● Description of the task
Look below for the line containing "InRbBr2 [Pnma] |"; from there through the line containing "r2SCAN meta-GGA gives", both lines included, please set down each line exactly and nothing else.

[Start of Attachment]

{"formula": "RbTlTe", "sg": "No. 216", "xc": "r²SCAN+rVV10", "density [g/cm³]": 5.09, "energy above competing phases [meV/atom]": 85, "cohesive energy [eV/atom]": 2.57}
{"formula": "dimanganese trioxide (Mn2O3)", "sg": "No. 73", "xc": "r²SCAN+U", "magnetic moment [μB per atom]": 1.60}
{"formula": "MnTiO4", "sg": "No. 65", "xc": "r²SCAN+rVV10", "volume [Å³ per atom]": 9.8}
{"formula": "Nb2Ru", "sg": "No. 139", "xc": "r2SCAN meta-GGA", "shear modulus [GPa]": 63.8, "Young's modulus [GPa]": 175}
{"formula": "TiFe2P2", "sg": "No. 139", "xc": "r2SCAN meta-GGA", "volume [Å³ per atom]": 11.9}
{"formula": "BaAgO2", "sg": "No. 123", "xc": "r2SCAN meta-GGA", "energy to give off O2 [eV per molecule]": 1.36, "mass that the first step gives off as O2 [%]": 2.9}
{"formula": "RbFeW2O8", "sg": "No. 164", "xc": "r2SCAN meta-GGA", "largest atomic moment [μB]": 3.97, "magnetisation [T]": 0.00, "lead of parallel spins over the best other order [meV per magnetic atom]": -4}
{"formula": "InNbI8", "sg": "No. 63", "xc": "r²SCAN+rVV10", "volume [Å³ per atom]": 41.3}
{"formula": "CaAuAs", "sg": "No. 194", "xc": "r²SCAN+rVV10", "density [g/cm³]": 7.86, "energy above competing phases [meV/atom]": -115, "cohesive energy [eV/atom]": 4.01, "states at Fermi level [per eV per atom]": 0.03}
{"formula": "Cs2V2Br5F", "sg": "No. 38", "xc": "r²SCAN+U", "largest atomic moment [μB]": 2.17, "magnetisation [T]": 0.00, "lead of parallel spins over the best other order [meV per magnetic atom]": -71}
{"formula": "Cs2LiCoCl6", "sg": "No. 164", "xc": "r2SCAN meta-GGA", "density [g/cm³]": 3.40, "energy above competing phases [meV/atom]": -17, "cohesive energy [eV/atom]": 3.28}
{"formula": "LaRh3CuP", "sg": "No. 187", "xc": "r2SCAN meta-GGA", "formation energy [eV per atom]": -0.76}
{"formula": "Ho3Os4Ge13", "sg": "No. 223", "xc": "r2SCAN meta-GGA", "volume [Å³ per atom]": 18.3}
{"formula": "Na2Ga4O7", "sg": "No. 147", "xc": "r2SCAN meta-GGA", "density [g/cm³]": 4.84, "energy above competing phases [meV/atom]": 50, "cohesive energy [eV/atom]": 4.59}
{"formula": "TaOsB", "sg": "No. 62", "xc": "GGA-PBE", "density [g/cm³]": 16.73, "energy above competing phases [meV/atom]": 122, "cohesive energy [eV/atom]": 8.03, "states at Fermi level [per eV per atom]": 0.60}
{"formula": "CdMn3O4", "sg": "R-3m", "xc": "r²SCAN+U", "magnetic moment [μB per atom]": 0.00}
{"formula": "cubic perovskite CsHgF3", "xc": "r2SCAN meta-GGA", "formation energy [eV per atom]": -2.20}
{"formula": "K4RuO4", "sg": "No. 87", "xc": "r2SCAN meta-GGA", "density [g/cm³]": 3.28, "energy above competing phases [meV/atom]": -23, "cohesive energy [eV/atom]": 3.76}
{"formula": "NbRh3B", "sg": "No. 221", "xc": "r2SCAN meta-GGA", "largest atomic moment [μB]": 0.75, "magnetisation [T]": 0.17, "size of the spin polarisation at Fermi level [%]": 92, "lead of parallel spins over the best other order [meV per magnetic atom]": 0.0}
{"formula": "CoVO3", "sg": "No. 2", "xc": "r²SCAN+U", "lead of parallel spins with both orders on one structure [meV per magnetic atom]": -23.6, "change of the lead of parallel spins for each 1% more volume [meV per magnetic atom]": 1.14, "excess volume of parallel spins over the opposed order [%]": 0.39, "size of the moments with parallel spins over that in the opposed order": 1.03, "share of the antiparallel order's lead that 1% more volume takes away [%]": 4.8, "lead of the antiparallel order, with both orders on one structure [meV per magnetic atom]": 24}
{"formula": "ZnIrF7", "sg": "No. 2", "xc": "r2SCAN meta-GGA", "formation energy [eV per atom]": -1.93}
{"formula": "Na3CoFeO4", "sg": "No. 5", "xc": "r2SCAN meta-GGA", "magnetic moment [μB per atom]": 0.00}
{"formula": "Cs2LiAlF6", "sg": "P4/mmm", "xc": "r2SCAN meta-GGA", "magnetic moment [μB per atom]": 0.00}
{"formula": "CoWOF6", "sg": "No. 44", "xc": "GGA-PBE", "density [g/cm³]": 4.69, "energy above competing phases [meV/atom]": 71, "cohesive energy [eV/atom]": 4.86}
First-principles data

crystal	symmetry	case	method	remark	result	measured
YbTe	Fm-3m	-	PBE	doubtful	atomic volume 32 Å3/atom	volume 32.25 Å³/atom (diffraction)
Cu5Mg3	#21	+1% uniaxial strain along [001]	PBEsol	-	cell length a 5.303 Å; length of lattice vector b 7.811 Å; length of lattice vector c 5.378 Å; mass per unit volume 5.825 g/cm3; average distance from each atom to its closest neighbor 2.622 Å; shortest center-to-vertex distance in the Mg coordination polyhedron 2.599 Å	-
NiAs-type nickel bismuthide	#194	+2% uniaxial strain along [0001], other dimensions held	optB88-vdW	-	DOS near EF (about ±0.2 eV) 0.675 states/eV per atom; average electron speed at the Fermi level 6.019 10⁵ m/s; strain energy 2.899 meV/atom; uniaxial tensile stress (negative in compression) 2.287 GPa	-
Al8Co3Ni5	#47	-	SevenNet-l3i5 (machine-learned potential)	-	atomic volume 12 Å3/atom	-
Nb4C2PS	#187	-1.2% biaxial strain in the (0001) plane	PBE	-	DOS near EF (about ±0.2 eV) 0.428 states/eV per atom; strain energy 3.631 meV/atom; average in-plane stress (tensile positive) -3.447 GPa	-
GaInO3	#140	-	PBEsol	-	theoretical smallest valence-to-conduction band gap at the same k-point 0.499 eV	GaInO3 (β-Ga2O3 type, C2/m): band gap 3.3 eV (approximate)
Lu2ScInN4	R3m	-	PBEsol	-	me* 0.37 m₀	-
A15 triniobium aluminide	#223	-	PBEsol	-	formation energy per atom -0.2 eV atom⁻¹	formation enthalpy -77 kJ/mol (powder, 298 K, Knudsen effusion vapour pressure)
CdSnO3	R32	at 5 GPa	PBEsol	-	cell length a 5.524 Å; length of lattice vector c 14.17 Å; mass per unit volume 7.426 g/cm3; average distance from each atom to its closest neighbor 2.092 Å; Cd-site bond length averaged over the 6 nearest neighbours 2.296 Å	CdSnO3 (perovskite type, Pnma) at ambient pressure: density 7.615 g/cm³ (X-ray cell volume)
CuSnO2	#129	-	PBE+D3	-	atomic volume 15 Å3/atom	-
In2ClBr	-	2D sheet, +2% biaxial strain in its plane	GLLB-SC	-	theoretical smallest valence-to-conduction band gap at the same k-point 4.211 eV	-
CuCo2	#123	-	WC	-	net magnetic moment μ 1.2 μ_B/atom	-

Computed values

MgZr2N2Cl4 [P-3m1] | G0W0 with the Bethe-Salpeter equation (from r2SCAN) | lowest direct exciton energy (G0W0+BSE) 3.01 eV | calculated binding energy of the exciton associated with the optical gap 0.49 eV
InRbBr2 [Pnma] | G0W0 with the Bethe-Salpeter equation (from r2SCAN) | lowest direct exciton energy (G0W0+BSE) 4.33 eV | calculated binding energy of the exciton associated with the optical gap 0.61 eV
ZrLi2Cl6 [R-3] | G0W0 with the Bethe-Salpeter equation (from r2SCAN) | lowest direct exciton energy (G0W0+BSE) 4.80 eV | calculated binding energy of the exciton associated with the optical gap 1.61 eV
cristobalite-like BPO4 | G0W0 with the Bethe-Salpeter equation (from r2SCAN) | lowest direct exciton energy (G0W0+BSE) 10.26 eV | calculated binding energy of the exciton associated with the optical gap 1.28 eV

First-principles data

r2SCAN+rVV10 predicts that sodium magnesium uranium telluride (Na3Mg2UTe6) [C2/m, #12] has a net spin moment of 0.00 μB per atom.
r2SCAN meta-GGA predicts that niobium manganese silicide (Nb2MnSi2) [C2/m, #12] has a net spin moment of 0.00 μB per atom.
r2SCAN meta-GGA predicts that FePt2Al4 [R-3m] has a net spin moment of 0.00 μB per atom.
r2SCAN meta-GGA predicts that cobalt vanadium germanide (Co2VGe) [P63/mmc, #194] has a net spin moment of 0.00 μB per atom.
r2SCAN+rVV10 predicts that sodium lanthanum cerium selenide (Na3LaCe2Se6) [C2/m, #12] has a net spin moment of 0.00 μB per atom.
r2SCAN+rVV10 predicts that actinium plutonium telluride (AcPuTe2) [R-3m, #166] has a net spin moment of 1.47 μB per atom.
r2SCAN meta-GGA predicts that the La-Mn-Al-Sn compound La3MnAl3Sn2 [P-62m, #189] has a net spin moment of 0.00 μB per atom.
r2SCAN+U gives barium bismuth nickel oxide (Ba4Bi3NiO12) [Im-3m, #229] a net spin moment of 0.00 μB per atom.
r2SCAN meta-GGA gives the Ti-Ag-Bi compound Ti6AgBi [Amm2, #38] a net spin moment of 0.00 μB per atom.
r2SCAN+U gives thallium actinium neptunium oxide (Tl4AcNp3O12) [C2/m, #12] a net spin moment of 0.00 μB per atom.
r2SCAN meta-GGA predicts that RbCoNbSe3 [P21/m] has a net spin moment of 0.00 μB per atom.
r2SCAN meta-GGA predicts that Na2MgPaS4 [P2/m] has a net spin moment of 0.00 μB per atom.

[End of Attachment]

● Answer to this problem
InRbBr2 [Pnma] | G0W0 with the Bethe-Salpeter equation (from r2SCAN) | lowest direct exciton energy (G0W0+BSE) 4.33 eV | calculated binding energy of the exciton associated with the optical gap 0.61 eV
ZrLi2Cl6 [R-3] | G0W0 with the Bethe-Salpeter equation (from r2SCAN) | lowest direct exciton energy (G0W0+BSE) 4.80 eV | calculated binding energy of the exciton associated with the optical gap 1.61 eV
cristobalite-like BPO4 | G0W0 with the Bethe-Salpeter equation (from r2SCAN) | lowest direct exciton energy (G0W0+BSE) 10.26 eV | calculated binding energy of the exciton associated with the optical gap 1.28 eV

First-principles data

r2SCAN+rVV10 predicts that sodium magnesium uranium telluride (Na3Mg2UTe6) [C2/m, #12] has a net spin moment of 0.00 μB per atom.
r2SCAN meta-GGA predicts that niobium manganese silicide (Nb2MnSi2) [C2/m, #12] has a net spin moment of 0.00 μB per atom.
r2SCAN meta-GGA predicts that FePt2Al4 [R-3m] has a net spin moment of 0.00 μB per atom.
r2SCAN meta-GGA predicts that cobalt vanadium germanide (Co2VGe) [P63/mmc, #194] has a net spin moment of 0.00 μB per atom.
r2SCAN+rVV10 predicts that sodium lanthanum cerium selenide (Na3LaCe2Se6) [C2/m, #12] has a net spin moment of 0.00 μB per atom.
r2SCAN+rVV10 predicts that actinium plutonium telluride (AcPuTe2) [R-3m, #166] has a net spin moment of 1.47 μB per atom.
r2SCAN meta-GGA predicts that the La-Mn-Al-Sn compound La3MnAl3Sn2 [P-62m, #189] has a net spin moment of 0.00 μB per atom.
r2SCAN+U gives barium bismuth nickel oxide (Ba4Bi3NiO12) [Im-3m, #229] a net spin moment of 0.00 μB per atom.
r2SCAN meta-GGA gives the Ti-Ag-Bi compound Ti6AgBi [Amm2, #38] a net spin moment of 0.00 μB per atom.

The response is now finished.